Chapter 7 Flashcards
What is the general form of an expected value calculation ?
EV = p(o1)· v(o1) + p(o2)· v(o2) + p(o3)· v(o3) …
Where oi is a possible decision outcome;
p(oi) is its probability and
v(oi) is its value
What is the formula of “expected benefit of targeting” ?
Expected benefit of targeting = pR(x)· vR + 1 - pR(x) · vNR
Where vR is the value we get from a response and vNR is the value we get from no response.
Explain the following formula :
p(h , a) = count(h , a)/ T
count(h,a): count of the number of decisions corresponding to the corresponding combination of
(predicted, actual).
T: the total number of instances.
p(h,a): reduction of the counts to rates or estimated probabilities.
What is the component of a cost-benefit matrix ?
The cost-benefit matrix specifies for each (predicted, actual) pair, the cost or benefit of making such decision.
So with:
True positive, True negative –> the benefit b(Y,p) , b(N,n)
False positive, False negative –> the cost c(Y,n) , c(N,p)
What is the Expected profit equation with priors p(p) and p(n) factored ?
Expected profit =
p(p) · [p(Y | p)· b(Y, p) + p(N | p)·c(N, p)] +
p(n) · [p(N | n)· b(N, n) + p(Y | n)·c(Y, n)]
where :
Expected profit =
p(Y | p)· p(p)· b(Y, p) + p(N | p)· p(p) · b(N, p) +
p(N | n)· p(n)· b(N, n) + p(Y | n)· p(n) · b(Y, n)
Why should we factor out the probabilities of seeing each class in expressing expected profit ?
Factoring these out allows us to separate the influence of class imbalance from the fundamental predictive power of the model.
Explain the following formula:
Expected profit =
p(p) · [p(Y | p)· b(Y, p) + p(N | p)·c(N, p)] +
p(n) · [p(N | n)· b(N, n) + p(Y | n)·c(Y, n)]
p(p) · [p(Y | p)· b(Y, p) + p(N | p)·c(N, p)]

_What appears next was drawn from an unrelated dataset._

0.8936; 0.6554 0.3833 0.6467; 0.6071 0.3049 0.3702; 0.6408 0.4004 0.1270; 0.6587 0.1257 0.8730; 0.5764 0.1515 0.5873; 0.5883 0.1375 0.1260; 0.3653 0.8551 0.8760; 0.3841 0.8640 0.6281; 0.3661 0.8574 0.3758; 0.3984 0.8642 0.1246; 0.4253 0.5910 0.8382; 0.3187 0.6085 0.5978; 0.4213 0.5991 0.2986; 0.3140 0.5777 0.0704; 0.3546 0.3553 0.8856; 0.3797 0.3492 0.6377; 0.3330 0.3692 0.3809; 0.3902 0.3457 0.1385; 0.4234 0.0931 0.8270; 0.3181 0.0962 0.5843; 0.4003 0.1102 0.3376; 0.3336 0.0909 0.0683; 0.1243 0.8718 0.8654; 0.1333 0.8936 0.6225; 0.1135 0.9118 0.3692; 0.1549 0.8667 0.1260; 0.1645 0.6349 0.8401; 0.0659 0.6596 0.5761; 0.1746 0.6503 0.3418; 0.0719 0.6475 0.0878; 0.1060 0.3774 0.8762; 0.1365 0.3997 0.6268; 0.0938 0.3603 0.3795; 0.1310 0.3838 0.1237; 0.1631 0.1376 0.8567; 0.0739 0.1538 0.5797; 0.1208 0.1317 0.1830"}}, "notes_on_the_results": {"doubts": ["In every method the polar cell lies 38 to 40% of the way from the pure phase to the tetragonal phase, so its piezoelectric constants can be far from an undistorted one's.", "The polar phase's ions don't respond linearly to fields of ±1 MV/cm in r²SCAN+rVV10, so its linear values may hold only for much smaller ones.", "In every method the tetragonal cell has distorted with the cell's own period, and only 62 to 71% of the Hf and Zr that could have eight bonds keep them. That can halve its permittivity."]}, "run_times": ["one phase's search with PET-MAD, and its r²SCAN+rVV10 relaxations in our DFT code, 6 runs (94 atoms): 1,023 to 3,800 s each on 8 vCPUs (AMD EPYC, Intel Xeon).", "r²SCAN+rVV10 relaxations and responses to fields and strains, for 3 phases, in our DFT code (94 atoms): 1,971 s on 16 vCPUs (AMD EPYC).", "the phases relaxed again in r²SCAN, in our DFT code, with steps from PET-MAD (94 atoms): 204 s on 8 vCPUs (AMD EPYC).", "r²SCAN relaxations and responses to fields and strains, for 3 phases, in our DFT code (94 atoms): 1,728 s on 16 vCPUs (AMD EPYC).", "the phases relaxed again in PBEsol, in our DFT code, with steps from PET-MAD (94 atoms): 148 s on 8 vCPUs (AMD EPYC).", "PBEsol relaxations and responses to fields and strains, for 3 phases, in our DFT code (94 atoms): 927 s on 16 vCPUs (AMD EPYC).", "the phases relaxed again in LDA, in our DFT code, with steps from PET-MAD (94 atoms): 215 s on 8 vCPUs (AMD EPYC).", "LDA relaxations and responses to fields and strains, for 2 phases, in our DFT code (94 atoms): 425 s on 16 vCPUs (AMD EPYC).", "HSE06 relaxations and responses to fields and strains, for 3 phases, in our DFT code (94 atoms): 375 s on one H200."]}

(the first one) corresponding to the expected profit from the positive examples.
p(n) · [p(N | n)· b(N, n) + p(Y | n)·c(Y, n)]
(the second one) corresponding to the expected profit from the negative examples
” if positives are very rare, their contribution to the overall expected profit will be correspondingly small “
Explain the following formula:
VT = EBT(x) - EBnotT(x)
VT = EBT(x) - EBnotT(x)
Value of targeting: is the difference between the expected benefit of targeting - the expected benefit of not targeting.
What is the goal of the learning curve ?
The learning curve helps us to understand the relationship between the amount of data and the resultant improvement in generalization performance.
What is the problem with simple classification accuracy as a metric ?
t it makes no distinction between false positive and false negative errors.
By counting them together, it makes the assumption that both errors are equally important.
” we should estimate the cost or benefit of each decision a classifier can make “
Whta are the benefits of the expected value computation ?
It provides a framework that is extremely useful in organizing thinking about data-analytic problems.
It decomposes data-analytic thinking into
(1) the structure of the problem.
(2) the elements of the analysis that can be extracted from the data.
(3) the elements of the analysis that need to be acquired from other sources (e.g., business knowledge).
Over which probability should we target each consumer in the dataset?
We use the formula of expected benefit of targeting:
pR(x)· vR + 1 - pR(x) · vNR